### Try it
Lines from the top of the entries down to the line with "ScHfLuTi5 was derived" must be set down exactly as they stand, with both ends retained.

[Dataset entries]
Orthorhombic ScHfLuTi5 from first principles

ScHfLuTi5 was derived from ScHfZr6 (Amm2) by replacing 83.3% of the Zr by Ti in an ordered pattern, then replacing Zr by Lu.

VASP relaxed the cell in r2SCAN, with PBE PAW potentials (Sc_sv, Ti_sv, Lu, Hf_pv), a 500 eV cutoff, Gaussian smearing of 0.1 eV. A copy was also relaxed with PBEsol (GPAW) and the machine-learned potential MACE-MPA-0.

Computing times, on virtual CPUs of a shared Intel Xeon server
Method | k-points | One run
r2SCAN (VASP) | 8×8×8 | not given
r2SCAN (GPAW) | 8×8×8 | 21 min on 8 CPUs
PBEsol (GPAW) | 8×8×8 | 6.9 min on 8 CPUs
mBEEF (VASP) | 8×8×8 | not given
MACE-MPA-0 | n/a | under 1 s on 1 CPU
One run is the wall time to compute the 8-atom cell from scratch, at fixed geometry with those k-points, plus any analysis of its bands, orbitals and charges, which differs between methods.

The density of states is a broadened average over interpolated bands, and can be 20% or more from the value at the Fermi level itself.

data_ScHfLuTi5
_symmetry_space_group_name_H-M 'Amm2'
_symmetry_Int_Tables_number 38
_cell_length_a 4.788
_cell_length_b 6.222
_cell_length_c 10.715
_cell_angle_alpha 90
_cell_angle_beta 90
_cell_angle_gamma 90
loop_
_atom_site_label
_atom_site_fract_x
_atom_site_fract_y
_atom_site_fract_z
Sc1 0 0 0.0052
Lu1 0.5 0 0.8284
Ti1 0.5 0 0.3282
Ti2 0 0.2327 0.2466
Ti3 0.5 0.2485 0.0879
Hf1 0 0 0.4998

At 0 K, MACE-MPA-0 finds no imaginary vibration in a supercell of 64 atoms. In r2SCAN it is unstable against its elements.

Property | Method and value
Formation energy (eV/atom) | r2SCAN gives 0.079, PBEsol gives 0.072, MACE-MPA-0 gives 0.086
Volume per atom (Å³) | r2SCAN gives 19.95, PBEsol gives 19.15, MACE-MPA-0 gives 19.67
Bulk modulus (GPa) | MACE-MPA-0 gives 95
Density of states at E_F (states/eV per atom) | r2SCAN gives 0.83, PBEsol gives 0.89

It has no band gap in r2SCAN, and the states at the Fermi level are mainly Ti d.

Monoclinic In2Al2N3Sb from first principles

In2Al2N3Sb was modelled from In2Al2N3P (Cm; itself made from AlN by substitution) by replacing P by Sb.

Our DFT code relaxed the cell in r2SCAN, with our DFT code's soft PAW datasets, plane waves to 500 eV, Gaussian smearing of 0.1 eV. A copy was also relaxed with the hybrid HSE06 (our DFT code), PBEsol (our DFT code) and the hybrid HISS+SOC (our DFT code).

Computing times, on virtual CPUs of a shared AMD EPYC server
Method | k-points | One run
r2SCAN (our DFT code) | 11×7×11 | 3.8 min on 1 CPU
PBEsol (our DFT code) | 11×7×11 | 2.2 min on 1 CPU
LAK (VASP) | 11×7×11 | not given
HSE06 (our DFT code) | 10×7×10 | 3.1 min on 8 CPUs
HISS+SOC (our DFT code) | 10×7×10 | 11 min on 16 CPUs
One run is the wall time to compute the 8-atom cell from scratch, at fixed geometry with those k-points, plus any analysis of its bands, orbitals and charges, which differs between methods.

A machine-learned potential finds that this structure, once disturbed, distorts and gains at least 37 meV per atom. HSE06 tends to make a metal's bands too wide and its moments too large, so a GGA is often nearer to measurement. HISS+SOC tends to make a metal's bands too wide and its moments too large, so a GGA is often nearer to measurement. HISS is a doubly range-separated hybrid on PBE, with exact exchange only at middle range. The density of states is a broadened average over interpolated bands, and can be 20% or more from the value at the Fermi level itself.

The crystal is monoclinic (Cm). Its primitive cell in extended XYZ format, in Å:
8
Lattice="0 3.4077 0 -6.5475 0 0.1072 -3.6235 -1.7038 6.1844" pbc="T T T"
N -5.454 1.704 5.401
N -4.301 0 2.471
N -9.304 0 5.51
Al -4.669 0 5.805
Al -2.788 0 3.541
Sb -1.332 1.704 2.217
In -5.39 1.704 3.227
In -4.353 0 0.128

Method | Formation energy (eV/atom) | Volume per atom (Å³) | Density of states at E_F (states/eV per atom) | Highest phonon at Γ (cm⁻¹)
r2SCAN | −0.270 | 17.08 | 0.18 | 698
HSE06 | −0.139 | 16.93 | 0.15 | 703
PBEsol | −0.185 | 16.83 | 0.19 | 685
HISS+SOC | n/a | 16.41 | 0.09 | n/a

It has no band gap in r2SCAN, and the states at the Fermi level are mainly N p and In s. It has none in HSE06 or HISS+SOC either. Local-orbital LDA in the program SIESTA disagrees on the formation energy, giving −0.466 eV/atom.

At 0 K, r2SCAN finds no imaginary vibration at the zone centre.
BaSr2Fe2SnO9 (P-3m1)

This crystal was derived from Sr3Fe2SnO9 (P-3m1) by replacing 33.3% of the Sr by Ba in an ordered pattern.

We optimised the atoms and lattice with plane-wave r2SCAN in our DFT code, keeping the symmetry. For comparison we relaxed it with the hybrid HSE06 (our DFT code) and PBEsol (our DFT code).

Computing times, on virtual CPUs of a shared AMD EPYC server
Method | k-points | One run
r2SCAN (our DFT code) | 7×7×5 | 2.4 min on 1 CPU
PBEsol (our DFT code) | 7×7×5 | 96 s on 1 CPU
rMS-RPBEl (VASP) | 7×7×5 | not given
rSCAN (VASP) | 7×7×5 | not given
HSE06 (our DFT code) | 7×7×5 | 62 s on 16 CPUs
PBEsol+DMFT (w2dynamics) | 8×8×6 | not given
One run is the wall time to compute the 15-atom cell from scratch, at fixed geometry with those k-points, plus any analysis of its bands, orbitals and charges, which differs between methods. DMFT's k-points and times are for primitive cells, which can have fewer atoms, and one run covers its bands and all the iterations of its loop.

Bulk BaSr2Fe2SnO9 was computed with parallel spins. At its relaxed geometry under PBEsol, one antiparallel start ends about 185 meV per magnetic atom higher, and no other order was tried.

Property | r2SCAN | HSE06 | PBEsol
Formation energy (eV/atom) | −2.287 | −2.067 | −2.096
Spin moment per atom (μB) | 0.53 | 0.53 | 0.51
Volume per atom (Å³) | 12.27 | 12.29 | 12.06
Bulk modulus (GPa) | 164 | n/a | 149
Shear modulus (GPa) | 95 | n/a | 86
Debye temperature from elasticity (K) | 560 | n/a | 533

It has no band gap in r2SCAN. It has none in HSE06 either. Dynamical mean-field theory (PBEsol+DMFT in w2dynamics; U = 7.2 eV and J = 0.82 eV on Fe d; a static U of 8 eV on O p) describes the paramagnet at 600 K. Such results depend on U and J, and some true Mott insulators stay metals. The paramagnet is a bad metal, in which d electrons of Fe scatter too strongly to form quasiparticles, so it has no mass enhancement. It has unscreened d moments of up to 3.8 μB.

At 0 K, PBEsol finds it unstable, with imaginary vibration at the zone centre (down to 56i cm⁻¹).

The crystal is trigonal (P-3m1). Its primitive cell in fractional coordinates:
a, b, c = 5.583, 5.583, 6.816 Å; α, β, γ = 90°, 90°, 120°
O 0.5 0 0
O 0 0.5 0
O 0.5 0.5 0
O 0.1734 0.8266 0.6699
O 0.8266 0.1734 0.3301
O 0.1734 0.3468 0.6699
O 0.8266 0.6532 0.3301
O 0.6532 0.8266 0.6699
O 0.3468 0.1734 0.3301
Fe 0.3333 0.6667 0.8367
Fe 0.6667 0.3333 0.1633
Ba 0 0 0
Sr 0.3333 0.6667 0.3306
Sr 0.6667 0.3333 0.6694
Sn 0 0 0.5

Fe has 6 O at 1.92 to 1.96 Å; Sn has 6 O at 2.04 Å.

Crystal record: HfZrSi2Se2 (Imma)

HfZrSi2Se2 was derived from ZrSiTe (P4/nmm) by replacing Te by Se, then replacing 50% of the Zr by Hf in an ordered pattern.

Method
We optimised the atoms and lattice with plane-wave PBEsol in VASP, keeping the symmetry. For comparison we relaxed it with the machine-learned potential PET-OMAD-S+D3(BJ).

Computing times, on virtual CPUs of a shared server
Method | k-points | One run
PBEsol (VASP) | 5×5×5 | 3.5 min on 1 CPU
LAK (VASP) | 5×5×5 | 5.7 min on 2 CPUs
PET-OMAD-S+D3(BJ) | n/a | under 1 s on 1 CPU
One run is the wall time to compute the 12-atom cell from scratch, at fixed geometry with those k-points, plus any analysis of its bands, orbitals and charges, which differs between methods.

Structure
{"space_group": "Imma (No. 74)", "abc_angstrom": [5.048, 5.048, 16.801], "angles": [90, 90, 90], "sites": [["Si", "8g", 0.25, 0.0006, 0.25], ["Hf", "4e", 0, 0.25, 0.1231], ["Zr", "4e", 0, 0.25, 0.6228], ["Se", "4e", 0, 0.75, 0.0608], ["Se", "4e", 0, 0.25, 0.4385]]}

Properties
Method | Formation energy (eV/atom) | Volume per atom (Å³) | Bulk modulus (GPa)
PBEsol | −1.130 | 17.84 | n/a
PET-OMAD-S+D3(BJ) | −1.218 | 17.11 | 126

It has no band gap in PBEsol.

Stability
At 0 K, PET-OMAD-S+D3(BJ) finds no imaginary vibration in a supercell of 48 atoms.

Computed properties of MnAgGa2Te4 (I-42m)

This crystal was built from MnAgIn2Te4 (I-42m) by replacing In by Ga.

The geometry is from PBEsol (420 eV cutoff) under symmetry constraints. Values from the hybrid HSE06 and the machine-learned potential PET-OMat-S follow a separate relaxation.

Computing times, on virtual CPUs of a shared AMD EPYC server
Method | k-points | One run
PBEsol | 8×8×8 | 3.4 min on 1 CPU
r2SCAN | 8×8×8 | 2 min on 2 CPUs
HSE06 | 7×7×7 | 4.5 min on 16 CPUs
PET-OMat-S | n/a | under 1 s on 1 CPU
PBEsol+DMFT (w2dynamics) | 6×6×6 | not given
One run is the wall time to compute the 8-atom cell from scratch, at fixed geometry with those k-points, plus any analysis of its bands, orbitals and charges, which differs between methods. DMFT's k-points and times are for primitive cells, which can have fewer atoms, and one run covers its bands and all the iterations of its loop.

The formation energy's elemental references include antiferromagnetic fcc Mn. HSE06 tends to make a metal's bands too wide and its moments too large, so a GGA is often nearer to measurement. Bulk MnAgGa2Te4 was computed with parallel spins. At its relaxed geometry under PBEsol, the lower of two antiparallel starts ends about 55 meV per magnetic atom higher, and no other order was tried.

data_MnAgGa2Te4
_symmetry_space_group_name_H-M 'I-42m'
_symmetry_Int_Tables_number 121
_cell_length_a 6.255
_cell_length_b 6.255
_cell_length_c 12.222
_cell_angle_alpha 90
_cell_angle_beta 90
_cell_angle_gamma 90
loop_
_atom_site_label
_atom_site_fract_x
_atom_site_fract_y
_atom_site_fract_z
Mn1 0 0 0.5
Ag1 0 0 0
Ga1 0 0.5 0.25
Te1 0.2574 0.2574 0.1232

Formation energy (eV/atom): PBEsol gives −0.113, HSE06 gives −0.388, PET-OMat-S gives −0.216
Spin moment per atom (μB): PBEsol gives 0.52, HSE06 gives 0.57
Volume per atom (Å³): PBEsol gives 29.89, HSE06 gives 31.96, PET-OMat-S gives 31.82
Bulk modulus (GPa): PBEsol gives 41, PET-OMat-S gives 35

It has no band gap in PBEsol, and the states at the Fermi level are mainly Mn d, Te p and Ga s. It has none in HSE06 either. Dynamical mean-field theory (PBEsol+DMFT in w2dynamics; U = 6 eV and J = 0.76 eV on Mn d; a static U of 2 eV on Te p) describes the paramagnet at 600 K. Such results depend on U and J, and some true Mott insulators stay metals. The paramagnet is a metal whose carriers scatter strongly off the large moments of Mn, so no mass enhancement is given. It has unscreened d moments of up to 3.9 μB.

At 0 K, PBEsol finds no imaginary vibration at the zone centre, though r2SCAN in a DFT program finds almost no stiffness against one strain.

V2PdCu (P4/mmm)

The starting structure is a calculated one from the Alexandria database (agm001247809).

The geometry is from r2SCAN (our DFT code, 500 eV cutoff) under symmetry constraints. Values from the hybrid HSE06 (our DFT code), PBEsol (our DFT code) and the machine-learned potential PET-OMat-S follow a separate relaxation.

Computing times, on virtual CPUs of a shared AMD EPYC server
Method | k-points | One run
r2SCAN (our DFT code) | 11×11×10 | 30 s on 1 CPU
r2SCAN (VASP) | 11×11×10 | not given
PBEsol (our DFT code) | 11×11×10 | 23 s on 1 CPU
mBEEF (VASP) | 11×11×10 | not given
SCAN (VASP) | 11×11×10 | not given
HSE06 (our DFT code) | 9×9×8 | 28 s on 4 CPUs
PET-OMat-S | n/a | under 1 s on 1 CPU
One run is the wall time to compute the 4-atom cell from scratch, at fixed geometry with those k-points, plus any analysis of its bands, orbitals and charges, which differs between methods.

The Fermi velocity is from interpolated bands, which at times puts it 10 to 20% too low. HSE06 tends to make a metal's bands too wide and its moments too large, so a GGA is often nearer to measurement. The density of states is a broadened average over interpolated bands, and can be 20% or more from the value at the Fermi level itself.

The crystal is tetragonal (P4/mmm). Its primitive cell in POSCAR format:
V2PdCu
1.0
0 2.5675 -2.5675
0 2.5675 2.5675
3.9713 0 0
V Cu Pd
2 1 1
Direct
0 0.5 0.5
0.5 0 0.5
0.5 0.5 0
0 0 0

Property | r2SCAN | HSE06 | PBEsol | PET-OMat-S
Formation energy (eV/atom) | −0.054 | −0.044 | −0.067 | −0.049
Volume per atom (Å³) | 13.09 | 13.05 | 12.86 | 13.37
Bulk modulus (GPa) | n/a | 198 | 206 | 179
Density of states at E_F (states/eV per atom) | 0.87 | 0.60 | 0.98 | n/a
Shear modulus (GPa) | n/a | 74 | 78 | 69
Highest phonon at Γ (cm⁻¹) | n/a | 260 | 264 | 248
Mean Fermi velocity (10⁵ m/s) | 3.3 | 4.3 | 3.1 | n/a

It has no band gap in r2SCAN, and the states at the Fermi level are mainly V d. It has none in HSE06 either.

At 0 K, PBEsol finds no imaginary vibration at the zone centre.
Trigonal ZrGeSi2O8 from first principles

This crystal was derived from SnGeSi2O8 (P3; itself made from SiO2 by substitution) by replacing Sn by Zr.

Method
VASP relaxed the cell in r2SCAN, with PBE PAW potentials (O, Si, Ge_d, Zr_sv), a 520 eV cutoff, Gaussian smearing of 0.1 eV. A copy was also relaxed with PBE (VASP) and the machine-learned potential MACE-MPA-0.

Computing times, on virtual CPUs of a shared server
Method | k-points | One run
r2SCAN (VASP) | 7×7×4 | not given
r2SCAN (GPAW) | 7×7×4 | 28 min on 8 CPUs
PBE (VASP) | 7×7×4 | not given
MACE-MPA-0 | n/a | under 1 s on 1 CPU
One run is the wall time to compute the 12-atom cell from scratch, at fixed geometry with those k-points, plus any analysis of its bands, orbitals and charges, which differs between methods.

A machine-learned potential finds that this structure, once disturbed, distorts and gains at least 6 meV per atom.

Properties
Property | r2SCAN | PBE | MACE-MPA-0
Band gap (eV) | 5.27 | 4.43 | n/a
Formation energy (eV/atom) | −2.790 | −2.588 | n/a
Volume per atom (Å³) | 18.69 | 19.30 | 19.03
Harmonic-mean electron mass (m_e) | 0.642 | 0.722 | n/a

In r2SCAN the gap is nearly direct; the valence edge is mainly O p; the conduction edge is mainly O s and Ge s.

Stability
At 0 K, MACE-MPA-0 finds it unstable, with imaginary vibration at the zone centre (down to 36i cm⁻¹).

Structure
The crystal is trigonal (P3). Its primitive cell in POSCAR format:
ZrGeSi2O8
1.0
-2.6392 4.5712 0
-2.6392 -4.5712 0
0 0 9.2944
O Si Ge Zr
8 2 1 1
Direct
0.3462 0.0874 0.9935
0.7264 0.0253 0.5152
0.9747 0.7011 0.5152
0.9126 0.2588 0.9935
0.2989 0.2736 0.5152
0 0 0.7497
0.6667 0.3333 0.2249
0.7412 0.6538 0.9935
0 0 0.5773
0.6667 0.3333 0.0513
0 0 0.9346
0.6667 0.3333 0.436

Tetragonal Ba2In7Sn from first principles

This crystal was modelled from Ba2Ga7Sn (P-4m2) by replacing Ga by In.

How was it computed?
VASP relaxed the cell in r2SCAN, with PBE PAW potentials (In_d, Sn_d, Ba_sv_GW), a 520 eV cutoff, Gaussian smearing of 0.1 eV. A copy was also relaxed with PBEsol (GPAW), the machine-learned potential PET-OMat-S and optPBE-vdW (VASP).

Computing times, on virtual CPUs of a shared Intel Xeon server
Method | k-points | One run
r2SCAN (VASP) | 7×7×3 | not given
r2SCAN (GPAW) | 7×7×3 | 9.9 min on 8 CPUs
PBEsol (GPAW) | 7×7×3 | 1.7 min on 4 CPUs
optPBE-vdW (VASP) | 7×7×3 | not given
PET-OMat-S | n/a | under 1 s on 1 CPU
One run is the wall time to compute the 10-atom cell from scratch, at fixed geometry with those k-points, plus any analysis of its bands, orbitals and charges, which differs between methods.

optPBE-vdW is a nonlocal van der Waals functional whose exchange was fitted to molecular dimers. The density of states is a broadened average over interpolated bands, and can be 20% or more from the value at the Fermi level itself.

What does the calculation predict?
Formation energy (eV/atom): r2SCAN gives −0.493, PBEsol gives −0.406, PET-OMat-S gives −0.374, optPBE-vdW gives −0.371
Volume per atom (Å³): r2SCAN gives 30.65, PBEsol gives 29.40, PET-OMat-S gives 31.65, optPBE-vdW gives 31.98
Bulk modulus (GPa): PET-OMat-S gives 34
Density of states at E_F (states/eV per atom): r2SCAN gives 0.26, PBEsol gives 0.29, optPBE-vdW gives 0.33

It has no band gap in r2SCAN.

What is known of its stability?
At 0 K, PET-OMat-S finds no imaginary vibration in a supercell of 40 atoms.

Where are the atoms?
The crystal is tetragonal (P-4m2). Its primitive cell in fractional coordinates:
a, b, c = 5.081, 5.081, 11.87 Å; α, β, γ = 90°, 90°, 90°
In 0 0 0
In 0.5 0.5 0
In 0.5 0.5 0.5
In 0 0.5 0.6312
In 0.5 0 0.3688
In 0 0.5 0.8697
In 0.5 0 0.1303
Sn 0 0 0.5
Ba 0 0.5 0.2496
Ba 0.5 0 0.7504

### Solution for this task
Orthorhombic ScHfLuTi5 from first principles

ScHfLuTi5 was derived from ScHfZr6 (Amm2) by replacing 83.3% of the Zr by Ti in an ordered pattern, then replacing Zr by Lu.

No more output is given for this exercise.